There is a related argument in the book which I don’t buy. In dismissing the idea of a straightforward selection pressure for evolution, Prof. Dawkins presents the Gedankenexperiment of a tribe who worship a war god, and whose religion dictates that they should go and fight the neighbouring tribes, in the course of which they acquire of course the resources of those other tribes, and propagate their seed further. The argument presented against this is that for any one individual it is more efficient to hang back while their companions do all the fighting, then to share a part in the spoils. Therefore the society would collapse, as no-one would want to do any fighting. This rather squarely misses the point of, for example Freya’s D.Phil. thesis and the concept that a population based on cooperation (in this case the war-tribe, in Freya’s case a biofilm) can in fact tolerate some fraction of "cheats" and that there is a stable state where proportion of cheats is non-zero but the population still thrives. Consider the British benefit system — some non-zero amount of money is spent on targeting benefit fraud, which keeps the fraud not at zero but at some level which both can be afforded and which leaves the spending justified. In fact, a canny war-tribe member would try to weasel their way out of the line of combat by arguing (rightly or otherwise) that they alone have some property that the average combatant does not possess, and would refer to the weaseling as "promotion" or officership.

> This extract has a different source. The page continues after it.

With DFT-PBEsol, we obtain for AuCa2O2I [R-3m, No. 166] (-0.75% biaxial strain in the (10-10) plane) a computed minimum direct energy gap of 2.586 eV. Calculations on MgCN2 [R-3m] (-1.5% biaxial strain in the (11-20) plane) with DFT-HSE06 yield a computed minimum direct energy gap of 5.807 eV, a direction-averaged hole mass mh (harmonic mean) of 1.111 mₑ, an energy relative to the unstrained structure of 4.625 meV atom⁻¹ and an avg. in-plane stress (+ = tension) of -4.596 GPa. With DFT (LDA), we obtain for Sn2MoHfS8 [C2/m, No. 12] a computed band gap of 0.00 eV. Calculations on PdIn2F5 [P4/mmm] (-1% biaxial strain in the (001) plane) with LAK yield a density of electronic states g(E) within roughly 0.2 eV on either side of the Fermi level of 0.074 states/eV per atom. With DFT-r2SCAN, we obtain for Zn3Hg2MgTe6 [Pmm2, No. 25] a formation energy from the elements of -0.51 eV atom⁻¹. With SevenNet-l3i5 (machine-learned potential), we obtain for L12 PtNi3 a Hill-averaged shear modulus GH of 76.64 GPa, a VRH-averaged elastic modulus E of 205.2 GPa, an elastic stiffness c11 of 279.5 GPa, an elastic stiffness c12 of 178.8 GPa, an elastic stiffness c44 of 101.6 GPa and a Voigt-Reuss-Hill Poisson ratio ν_VRH of 0.339. With DFT-HSE06, we obtain for ZrBiLaSrO6 [R3, No. 146] a formation energy from the elements of -2.86 eV atom⁻¹. Calculations on MgCaRb2Sb2 [P-4m2, No. 115] (-1% uniaxial strain along [001]) with PBEsol+D3 yield an average electron effective mass of 0.15 mₑ. With SG4, we obtain for NaVN2 [Fd-3m] a volume per atom of 17.0 Å³ per atom. Calculations on Cr2Ta5 [R-3m, No. 166] (+0.75% biaxial strain in the (0001) plane) with PET-OMAD-S (machine-learned potential) yield an energy relative to the unstrained structure of 1.307 meV atom⁻¹ and an avg. in-plane stress (+ = tension) of 1.799 GPa. Calculations on HfSe2 [Pca21] with DFT-r2SCAN yield a Hill-averaged shear modulus GH of 41.21 GPa, a VRH-averaged elastic modulus E of 106.6 GPa, a Voigt-Reuss-Hill Poisson ratio ν_VRH of 0.293, an isotropic aggregate VP of 4.153 km/s and a S-wave velocity of the polycrystalline material of 2.245 km/s. Calculations on Ag3Nb [P4/nmm, No. 129] (-1.5% uniaxial strain along [001], other dimensions held) with DFT-r2SCAN yield a reflectivity R(λ = 589 nm) of 66.92 %, a 589 nm refractive index of 2.096, an extinction coefficient k at 589 nm of 3.970, a 193 nm refractive index of 1.061 and an extinction coefficient k at 193 nm of 1.774.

Another potential explanation is an interpretation from Terry Pratchett, Jack Cohen and Ian Stewart’s Science of Discworld series. In it, they describe the idea of "lies-to-children" in which various layers of falsehood are peeled back as a child becomes ready to accept the more complex, yet more accurate, explanations. What if this idea is extended to become lies-to-protoscientists? What if, as well as a moral Zeitgeist, there is a consensus of acceptable sophistication? So a society initially agrees that each tree, waterfall, star, planet etc. must have its own god, then finds that it can accept the god-of-concept ideas of the more recent polytheistic disciplines, then agrees that a single god, while more complex a solution, is palatable, all the while science is also working to provide the ultimate in sophisticated solutions: that which is born out of simple concepts, but which can be applied to give predictable and verifiable results.